Semiconductor zinc oxide nanorods (NRZnO) were prepared by sol-gel technique using zinc acetate as the precursor and ammonia as the precipitating agent. The prepared photocatalyst were characterized by X-ray diffraction (XRD), Fourier Transform Infrared (FTIR), UV-Visible diffuse reflectance spectroscopy (UV-Vis-DRS), X-ray photoelectron spectroscopy (XPS), Field Emission-Scanning Electron Microscopy (FE-SEM), Atomic Force Microscopy (AFM), High Resolution-Tunneling Microscope (HR-TEM), Brunauer, Emmett and Teller (BET) and electron paramagnetic resonance spectroscopy (EPR) analysis. Particle size of the prepared photocatalyst was established by XRD and FE-SEM analysis. The morphology and the formation of uniform NRZnO was controlled by the temperature, entire concentration of precursors, duration of aging process.

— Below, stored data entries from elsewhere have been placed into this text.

First-principles data

Task: estimate the DFT (LDA) result for a neutral Al vacancy in BAlSb2 in R3m (28-atom cell, from the pure elements) (remark: doubtful: it includes the strain energy of another functional's geometry).
Answer: defect formation enthalpy ΔHf 1.18 eV

Task: estimate the DFT (r2SCAN) result for a Pb atom occupying an Ag lattice site (Pb_Ag) (site 5 of 5) in monoclinic Ag-Hg-Sn compound Ag5HgSn2 in Pm (5% Pb).
Answer: a-axis lattice constant 5.806 Å, b-axis lattice constant 4.730 Å, lattice constant c 5.971 Å, average bond length at the dopant site (12 nearest neighbors) 3.251 Å and relative variation of the volume per atom 3.989 %

Task: estimate the DFT-PBEsol result for a (010) slab of monoclinic Ga2Al3P5 (gallium aluminum phosphide) in Cm (7.7 Å film).
Answer: calculated energy gap 1.23 eV

Task: estimate the DFT-PBE result for neutral interstitial O (O_i) in tetragonal Mn3O4 (manganese oxide) in I41/amd (28-atom cell) (remark: not the ground state; doubtful: the moment doesn't fit the electron count, so bands are partly filled on this k-mesh).
Answer: net spin magnetisation per cell 49.83 μ_B and largest local magnetic moment (spin contribution) 3.897 μ_B

Task: estimate the DFT-PBEsol result for trigonal Co-Rh-Al compound CoRhAl in P3m1.
Answer: a-axis lattice constant 2.697 Å, lattice constant c 6.015 Å, ρ_calc 8.277 g/cm^3, avg. NN distance rNN 2.502 Å and min. internuclear distance 2.469 Å

Q: What does HSE06@PBE give for the (110) surface of zinc-blende AlP in F-43m (11.6 Å film)?
A: The CBM depth below vacuum is 4.25 eV.

Q: What does r2SCAN+D3(BJ) give for a freestanding sheet of portlandite CaH2O2 (4 layers)?
A: The CBM depth below vacuum is 0.65 eV.

Task: estimate the DFT (r2SCAN) result for tetragonal MgPb2SeTe2 in I4mm.
Answer: a-axis lattice constant 4.437 Å, lattice constant c 18.55 Å, ρ_calc 7.029 g/cm^3, avg. NN distance rNN 2.947 Å and min. internuclear distance 2.694 Å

Simulation summary

With hybrid DFT (HSE06), we obtain for KBaIrH6 (space group F-43m) a theoretical smallest direct band-gap energy Eg,dir of 4.48 eV.
With hybrid DFT (HSE06), we obtain for phenakite-type lithium zinc phosphate a theoretical smallest direct band-gap energy Eg,dir of 6.30 eV.
With DFT (r2SCAN), we obtain for AgBiO2 (space group P21/m) a theoretical smallest direct band-gap energy Eg,dir of 2.22 eV.
With HSE06+D3, we obtain for wurtzite gallium arsenide (space group P6₃mc, #186) a theoretical smallest direct band-gap energy Eg,dir of 1.53 eV, a density ρ of 5.45 g/cm3 and an energy above the lowest-energy combination of other phases of 13 meV per atom. As measured, GaAs (zincblende, F-43m) has a band gap of 1.43 eV and a density of 5.32 g/cm³ (300 K).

High surface roughness and porosity confirmed by AFM analysis. Band gap energy of the synthesized photocatalyst (3.2eV) was determined by using diffuse reflectance spectroscopy. The in-situ production of OH radicals by the prepared photocatalyst was confirmed by electron paramagnetic resonance spectroscopy (EPR) spin trapping technique. The photocatalytic activity of prepared NRZnO was evaluated by photo degradation of 2, 4-dichlorophenoxyacetic acid (2, 4-D) under UV and visible light irradiations. Experimental parameter such as effect of pH, catalyst dosage, initial 2, 4- D concentrations and addition of different electrolytes on the degradation of 2, 4-D was also studied in detail. Neutral pH was found to be the optimum and catalyst dosage of 30mg/10ml resulted in higher percentage of degradation. The photo degraded samples were analyzed by chemical oxygen demand (COD) analysis, UV-Visible spectroscopy. Reusability of the prepared photocatalyst was tested upto three cycles without affecting its performance. The experimental shown the rate of degradation follows pseudo-first order rate kinetics with respect to 2, 4 D.